HTTP (with cache)¶
DSS can directly read data stored on HTTP or HTTPS servers using the HTTP dataset. This “remote” dataset can only be used as input in DSS.
However, this often has bad performance characteristics because DSS needs to redownload the data each time it needs it. To handle this case, DSS provides the Download recipe.
Creating a cached version of a HTTP source with the download recipe implies:
- Creating a download recipe, and its associated output managed folder
- Creating a “Files in folder” dataset based on the previous output managed folder
Since this process can be cumbersome, DSS provides a shortcut that automatically performs the previous actions.

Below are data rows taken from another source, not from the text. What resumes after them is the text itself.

Calculated properties

compound  space group  system  theory  result  expt.
monoclinic Mg3SbAs  C2/m  -  HSE06+D3  computed min. direct gap 2.01 eV; ρ 3.63 g/cm^3  -
tetragonal LaPtGe  I41md  compare: elements  DFT-PBEsol  V_PBEsol 22.42 Å³ per atom; PBEsol formation energy -1.089 eV per atom  -
LuOF  Imma  -  DFT (r2SCAN)  formation energy -3.93 eV per atom  -
monoclinic Na5VO4(SO4)  Pc  -  DFT (r2SCAN)  formation energy -2.15 eV per atom  -
cubic Hf3Pt3Sb4  I-43d  -  r2SCAN+rVV10  formation energy -0.80 eV per atom  -
CoI2  I-4  -  r2SCAN+U  largest atomic magnetic moment 2.59 Bohr magnetons; saturation magnetic polarisation Js 0.00 T; E(lowest non-FM order) − E(FM) -22.4 meV per magnetic atom  -
cubic LiFePd6  Fm-3m  -  DFT-PBE  magnetic moment per atom 0.54 μB per atom  -
orthorhombic OsGaAl  Fdd2  -  DFT-PBE  volume 14.3 Å³ per atom  -
trigonal BaCd(SO4)2  P-3c1  -  hybrid DFT (HSE06)  magnetic moment per atom 0.00 μB per atom  -
orthorhombic ordered Ba0.5Ca0.5TcO3  Cmcm  -  DFT (r2SCAN)  formation energy -2.37 eV per atom  -
CaBe2AsP  P2/m  -  DFT (r2SCAN)  magnetic moment per atom 0.00 μB per atom  -
monoclinic LuAc2ScO6  P21/c  -  hybrid DFT (HSE06)  computed bandgap 5.69 eV  -
monoclinic Pt2SeBr2  C2/c  -  evGW0  computed bandgap 1.70 eV  -
rhombohedral TlIO3  R3m  -  DFT-PBE  volume 20.1 Å³ per atom  -
tetragonal CoIr4Al5  P4/mmm  -  DFT (r2SCAN)  formation energy -0.95 eV per atom  -
CsCoFeO4  I-4  -  r2SCAN+U+rVV10  ρ 3.80 g/cm^3  -
hexagonal LaRh3ZnSi  P-6m2  element: La  r2SCAN, harmonic  lowest zone-centre optical mode frequency calculated with r2SCAN (negative if imaginary) 47 cm⁻¹; max. phonon frequency at q = 0 (r2SCAN, without NAC) 372 cm⁻¹; lowest cell-doubling phonon frequency (r2SCAN, negative if imaginary) -17 cm⁻¹; most negative vibrational frequency with the r2SCAN meta-GGA (0 if all frequencies are real) -17 cm⁻¹; phonon cutoff frequency from r2SCAN 402 cm⁻¹  -
tetragonal Cs2KTiF6  I4/mmm  -  hybrid DFT (HSE06)  computed bandgap 3.30 eV  -
orthorhombic Ba4TiReO8  Cmmm  -  DFT (r2SCAN)  volume 15.4 Å³ per atom  -
triclinic RuVO2F6  P1  -  r2SCAN+U  volume 13.7 Å³ per atom  -
rhombohedral FeSbO3  R-3  -  r2SCAN+rVV10  volume 14.9 Å³ per atom  -
NaTiO(BO3)  P-6c2  compare: mixture  RPBE  electronic band gap from the Hammer–Hansen–Nørskov (RPBE) functional 2.86 eV  -
orthorhombic KN3  Pnnm  -  PBE0  computed min. direct gap 6.64 eV; ρ 1.66 g/cm^3  KN3 (I4/mcm): density 2.04 g/cm³ (293 K)
tetragonal RbSnIBr2  P4/mbm  -  r2SCAN+rVV10  magnetic moment per atom 0.00 μB per atom  -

{"compound": "monoclinic Cd3Cl16HgLi8", "space_group": "Pm", "method": "r²SCAN+rVV10", "enthalpy of formation [eV/atom]": -1.73}
{"compound": "Rh/Pd/Au(111) at +2% strain, 400 °C, 100 Pa", "method": "PBE", "ΔE‡(O + H) [eV]": 1.53, "E_act for OH + H [eV]": 1.51}
{"compound": "ZrAsS", "space_group": "P4/nmm", "system": "(100) surface", "method": "r²SCAN+rVV10", "E_surf [J m-2]": 0.87}
{"compound": "ThCr2Si2-type As2BaRu2", "system": "(001) surface plane", "method": "GGA-PBE", "E_surf [J m-2]": 0.58}
{"compound": "orthorhombic LiO3Sb", "space_group": "Fddd", "method": "r²SCAN", "enthalpy of formation [eV/atom]": -1.84}
{"compound": "tetragonal BeO4W", "space_group": "I-4", "method": "r²SCAN, averaged at 300 K", "direction-averaged hole mass [m_0]": 3.28}
{"compound": "orthorhombic AcGe2Ni", "space_group": "Cmcm", "system": "(061) surface plane, no spin", "method": "r²SCAN", "E_surf [J m-2]": 0.84}
{"compound": "hexagonal CuRhSn", "space_group": "P63/mmc", "method": "r²SCAN", "mass per unit volume [g/cm^3]": 10.41, "formation energy with respect to competing phases [meV/atom]": 150, "atomisation energy per atom [eV/atom]": 4.35, "density of states at the Fermi level [per eV per atom]": 0.36}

Within RPBE, the coincidence interface of Rh(111) with Ta-terminated WC-type TaN(0001) (matched at 16:13 surface cells, rotated by 13.9°, TaN strained by 1.5% and 1.5%) (remark: not checked against measurements; an idealized interface) is found to have a work of cleaving inside the Rh, leaving its interfacial layer attached of 2.70 J/m².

Calculated properties

Sc<sub>2</sub>BeS<sub>4</sub> (#227) was studied in HSE06 hybrid DFT, where its theoretical lowest direct bandgap equals 1.43 eV.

Y4N3 (R-3m)
functional: r2SCAN
elastic shear modulus: 64 GPa
tensile modulus: 161 GPa

MgCoB4 (Cmmm)
functional: LDA
elastic shear modulus: 163 GPa
tensile modulus: 394 GPa

KInGe3Si2 (Cmc2_1)
functional: r2SCAN
elastic shear modulus: 41 GPa
tensile modulus: 100 GPa

YbOs3PtSb12 (R-3)
functional: r2SCAN
elastic shear modulus: 65 GPa
tensile modulus: 161 GPa

Zr4BeB7 (P-6m2)
functional: r2SCAN
elastic shear modulus: 213 GPa
tensile modulus: 486 GPa

Pa2PbC (P4/nmm)
functional: r2SCAN
elastic shear modulus: 28 GPa
tensile modulus: 75 GPa

Fe7Ni3 (C2/m)
functional: r2SCAN
elastic shear modulus: 69 GPa
tensile modulus: 183 GPa

Sr4Al7Ge16 (P-43n)
functional: r2SCAN
elastic shear modulus: 34 GPa
tensile modulus: 87 GPa

CaHg2Sb2 (I4_1/amd)
functional: r2SCAN
elastic shear modulus: 11 GPa
tensile modulus: 30 GPa

Re2BeB3 (P3m1)
functional: r2SCAN
elastic shear modulus: 212 GPa
tensile modulus: 511 GPa

NiP2 (Pnnm)
functional: r2SCAN
elastic shear modulus: 102 GPa
tensile modulus: 251 GPa

KMnVO4 (R-3)
functional: r2SCAN+U
elastic shear modulus: 24 GPa
tensile modulus: 64 GPa

AlGe2Te (P-3m1)
functional: r2SCAN+rVV10
elastic shear modulus: 25 GPa
tensile modulus: 60 GPa

Li16O7 (Fm-3m)
functional: r2SCAN
elastic shear modulus: 63 GPa
tensile modulus: 147 GPa

MgBeSe2 (I-42d)
functional: r2SCAN+rVV10
elastic shear modulus: 30 GPa
tensile modulus: 77 GPa

La3Lu5Pd4 (Pm)
functional: r2SCAN
elastic shear modulus: 16 GPa
tensile modulus: 44 GPa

{"formula": "Ti₂VMoSi₄", "sg": "Pmm2", "xc": "PET-OMAD-S (machine-learned potential)", "remark": "doubtful: it relaxed to a cell whose proportions differ from the given one's by over 8%", "lowest optical phonon at the zone centre (negative if imaginary) [cm⁻¹]": 140.3}
{"formula": "NaCl-type sodium bromide", "case": "(001)-plane biaxial strain: -3.6%", "observed": "unstrained NaBr (NaCl structure, Fm-3m): band gap 7.5 eV (approximate value)", "xc": "GW (G₀W₀@PBE)", "calculated band gap [eV]": 6.9}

Calculated properties

Co₃Pd (Imm2, #44), uniaxial strain ε = -1% along [100] by PBEsol → V/N 11.5 Å3/atom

When BeWO4 (F-43m) is calculated with DFT-LDA (remark: doubtful), the direction-averaged hole mass m<sub>h</sub> (harmonic mean) is 2.313 m_e.

When wurtzite ZnTe is calculated with GGA-PBEsol, the volumetric mass density is 5.732 g cm⁻³, the average nearest-neighbor distance ⟨d<sub>NN</sub>⟩ is 2.627 Å, the lattice parameter along the a axis is 4.280 Å, the length of lattice vector c is 7.046 Å and the average distance from the Zn site to its 4 nearest neighbors is 2.628 Å. Measurements on it find a = 4.31, c = 7.09 Å (hexagonal high-temperature form, high-temperature form, above 430 C). Measurements on ZnTe (sphalerite, F-43m) find a density of 5.668 g/cm³.

We ran PET-OMAD-S (machine-learned potential) on CaMgGe<sub>2</sub>O<sub>6</sub> (R-3, No. 148) (remark: without LO-TO splitting) and found that its highest phonon wavenumber at q = 0 (without LO–TO splitting) is 639 cm⁻¹.

When antifluorite Li<sub>2</sub>Te (+1.2% uniaxial strain along [111]) is calculated with HSE, the calculated lowest direct band-gap energy E<sub>dir</sub> is 3.888 eV.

Calculated properties

[r2SCAN] InRh4Se8 (001) [F-43m], 10.5 Å thick layer: calculated band gap = 0.0 eV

DFT results

| Formula | Symmetry | Method | Remark | Energy relative to the composition-weighted average of MgGeAs2 and MgGeSb2 in their I-42d forms [meV/atom] |
|---|---|---|---|---|
| MgGeSbAs | I212121 | LAK | doubtful: it includes the strain energy of another functional's geometry | 29.71 |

Compound	Case	Method	Remark	Result
amorphous Si3N4 with surface densities of 4.3 NH2 and 4.3 NH per nm²	reaction N-H* + Ru(EtCp)2 → N-Ru(EtCp)* + EtCpH (Ru(EtCp)2 = bis(ethylcyclopentadienyl)ruthenium) at a full inhibitor layer of HCOOH (bound by HCOOH + NH2* → CHO2* + NH3; 4.3 per nm²), less one molecule per cell,, 1.16 nm² periodic slab model	ωB97M-V//r²SCAN+rVV10	not checked against measurements; its edge-sharing tetrahedra may be unusually reactive; one patch of a glass that a learned potential made; the slab has a lower form	reaction energy (from the separated reactants to the adsorbed products) 0.97 eV
non-crystalline InGaZnO4	Ga atom (bonded to 4 O; 2.41 Å from the defect) at interstitial H (charge -1; as a hydroxyl; nearest metals Ga at 2.3 Å, In at 2.4 Å, Ga at 2.4 Å, Ga at 2.6 Å and In at 3.0 Å)	HSE06 on r²SCAN geometries	such values missed their lab check; a learned potential made the glass; metals trap two of the electrons, and in HSE06 such forms are almost never as stable as charge +1; includes a lasting rearrangement of the glass	quadrupole coupling C_Q of ⁷¹Ga 19.3 MHz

Simulation summary

When Pb_Sn in SnAg₆Sb in P4/mmm, #123 (1 of 4 replaced) is calculated with LDA (remark: doubtful: it includes the strain energy of another functional's geometry), the substitution energy is 0.33 eV. We ran r²SCAN on In_Zr in ZrRb₂Cl₄Br₂ in I4/m, #87 (1 of 4 replaced) and found that its largest local magnetic moment (spin contribution) is 0.119 μB. When the (11-20) surface of Ge9C in R3m (5.8 Å film) is calculated with r²SCAN, the electron work function is 4.56 eV. We ran AM05 on the (110) facet of Al₄Ru₅Cr in P4/mmm, #123 (film thickness 8.4 Å) and found that its electron work function is 4.61 eV. When SrCuMnTe3 in P21/m is calculated with HISS, the largest local magnetic moment (spin contribution) is 4.435 μB. We ran r²SCAN on the (110) facet of La₅SiTe₄ in I4/m, #87 (film thickness 14.2 Å) and found that its density of states within about 0.2 eV of the Fermi energy is 0.567 states/eV per atom. We ran BEEF-vdW on the (112̄0) facet of Ni₂La₂GeSi in P6̄m2, #187 (film thickness 4.1 Å) and found that its density of states within about 0.2 eV of the Fermi energy is 1.230 states/eV per atom. When the (11-20) surface of GaAl5 in P-6m2 (7.1 Å film) is calculated with HSE06 (remark: doubtful), the density of states within about 0.2 eV of the Fermi energy is 0.453 states/eV per atom. When S_N in filled beta-Mn-type Ni₂Mo₃N (1 of 4 replaced) is calculated with GGA-PBEsol, the density of states within about 0.4 eV of the Fermi energy is 0.675 states/eV per atom. We ran LDA on PtMgBaGe₂ in I4̄m2, #119 and found that its density of states within about 0.2 eV of the Fermi energy is 0.423 states/eV per atom. When AlCuBaSi₂ in I4̄m2, #119 is calculated with GGA-PBEsol, the average volume per atom is 19.2 Å3/atom. We ran r²SCAN on CuPt₃Co₂ in P4/mmm, #123 and found that its average volume per atom is 13.4 Å3/atom. When CoY₃Te in P2₁/m, #11 is calculated with HISS+SOC, the density of states within about 0.2 eV of the Fermi energy is 0.460 states/eV per atom. We ran r²SCAN on tolovkite (IrSbS) in P2₁3, #198 and found that its computed band-gap energy is 1.70 eV. When GaFeRuHf in F4̄3m, #216 is calculated with r²SCAN, the a is 6.141 Å. When the (100) facet of Ag₅Au₃ in I4̄m2, #119 (film thickness 10.2 Å) is calculated with HSE06, the computed band-gap energy is 0.00 eV.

DFT results

PdNiAuIn2 (P3m1) / vdW-DF-C09 (remark: doubtful: it includes the strain energy of another functional's geometry) / formation energy per atom -0.22 eV per atom
AgScKFrCl$_{6}$ (#216) / TPSS / formation energy per atom -1.78 eV per atom
AuZr (#123) / DFT (LDA) / formation energy per atom -0.57 eV per atom
CdAt2 (P-3m1) / TPSS (remark: doubtful: it includes the strain energy of another functional's geometry) / formation energy per atom -0.64 eV per atom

formula  symmetry  system  theory  remark  electron affinity [eV]  experiment
Ir2SbAsS2  P21  (001) surface, 17.7 Å film  PBE0@PBE  -  4.1  -
InGaS2  R3m  sheet, 2 layers  PBE0@PBE  doubtful  3.6  -
NaCl-type stannous selenide  -  (110) facet, 4.2 Å film  PBE  -  3.6  SnSe (orthorhombic (GeS-type, Pnma)): electron affinity 4.03 eV ((100) face, photoemission plus optical absorption)
HfO2 (hafnium(IV) oxide)  -  (001) film, about 10 Å thick, with Se for the outermost O  r²SCAN  -  4.0  -
ZrTiO4 (zirconium titanate)  P2/c  (001) facet, 12.7 Å film  PBEsol  -  3.9  -
MgGeN2 (magnesium germanium nitride)  P3m1  (11-20) facet, 9.6 Å film  PBE  -  4.0  -
WMoS4  Pmma  sheet, 2 layers  rev-vdW-DF2  -  4.2  -
Sb2Se3 (diantimony triselenide)  -  sheet  PBEsol  -  4.9  -
MoSSe  P-3m1  sheet, 2 layers  PBE0@PBE  doubtful  4.4  -
Li2HfF6  P-31m  (10-10) surface, 4.3 Å film  PBEsol  -  1.2  -
BN  F-43m  (110) surface, 7.7 Å film  PBEsol  -  4.3  BN (cubic, F-43m): electron affinity -0.3 eV
MgO (magnesium monoxide)  -  (110) facet, 13.4 Å film  r2SCAN+rVV10  -  2.3  MgO (rocksalt, Fm-3m): electron affinity 0.85 eV (300 K)
Na3LiI4  R-3m  (10-10) surface, 3.9 Å film  PBE  -  2.6  -
ZrSSe  P-3m1  sheet, 4 layers  PBE  -  5.8  -
rhombohedral tungsten(IV) sulfide  -  sheet, 4 layers  PBE0@PBE  doubtful  3.3  -
Pb2SSe  R-3m  (11-20) surface, 8.6 Å film  LDA  -  3.8  -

DFT results

When YPdTeO6 in P-31c is calculated with DFT-r2SCAN, the nearest neighbours (Te–O) is 1.93 Å, the nearest neighbours (Pd–O) is 2.10 Å and the nearest neighbours (Y–O) is 2.29 Å. When Cs3SiF7 in P4/mbm is calculated with DFT-r2SCAN, the nearest neighbours (Si–F) is 1.70 Å and the nearest neighbours (Cs–F) is 2.99 Å. We ran DFT-r2SCAN on CaAgScS3 in Cmcm and found that its nearest neighbours (Ag–S) is 2.44 Å, its nearest neighbours (Sc–S) is 2.64 Å and its nearest neighbours (Ca–S) is 2.79 Å. When SbF5 in I4/m is calculated with r²SCAN+rVV10, the nearest neighbours (Sb–F) is 1.86 Å.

- From the flow or the datasets list, click on “New dataset”, then “Network > HTTP (with cache)”
- Enter the HTTP, HTTPS or FTP URL, and click on Check
- Choose the location where to store the downloaded data folder, a name for the folder, then click on “Create folder and download”
- DSS downloads the files, please wait
- Once download is done, click on “Create dataset on folder”
- You are taken to the definition of the “Files-in-folder” dataset
- Click on “Test” so that DSS automaticallyu parses the data
- Create the dataset
- You can only enter a single URL in the creation wizard, but you can add other later on in the definition of the download recipe.
- This wizard does not handle partitioned cases. If you want to manage partitioning, you need to manually create your download recipe.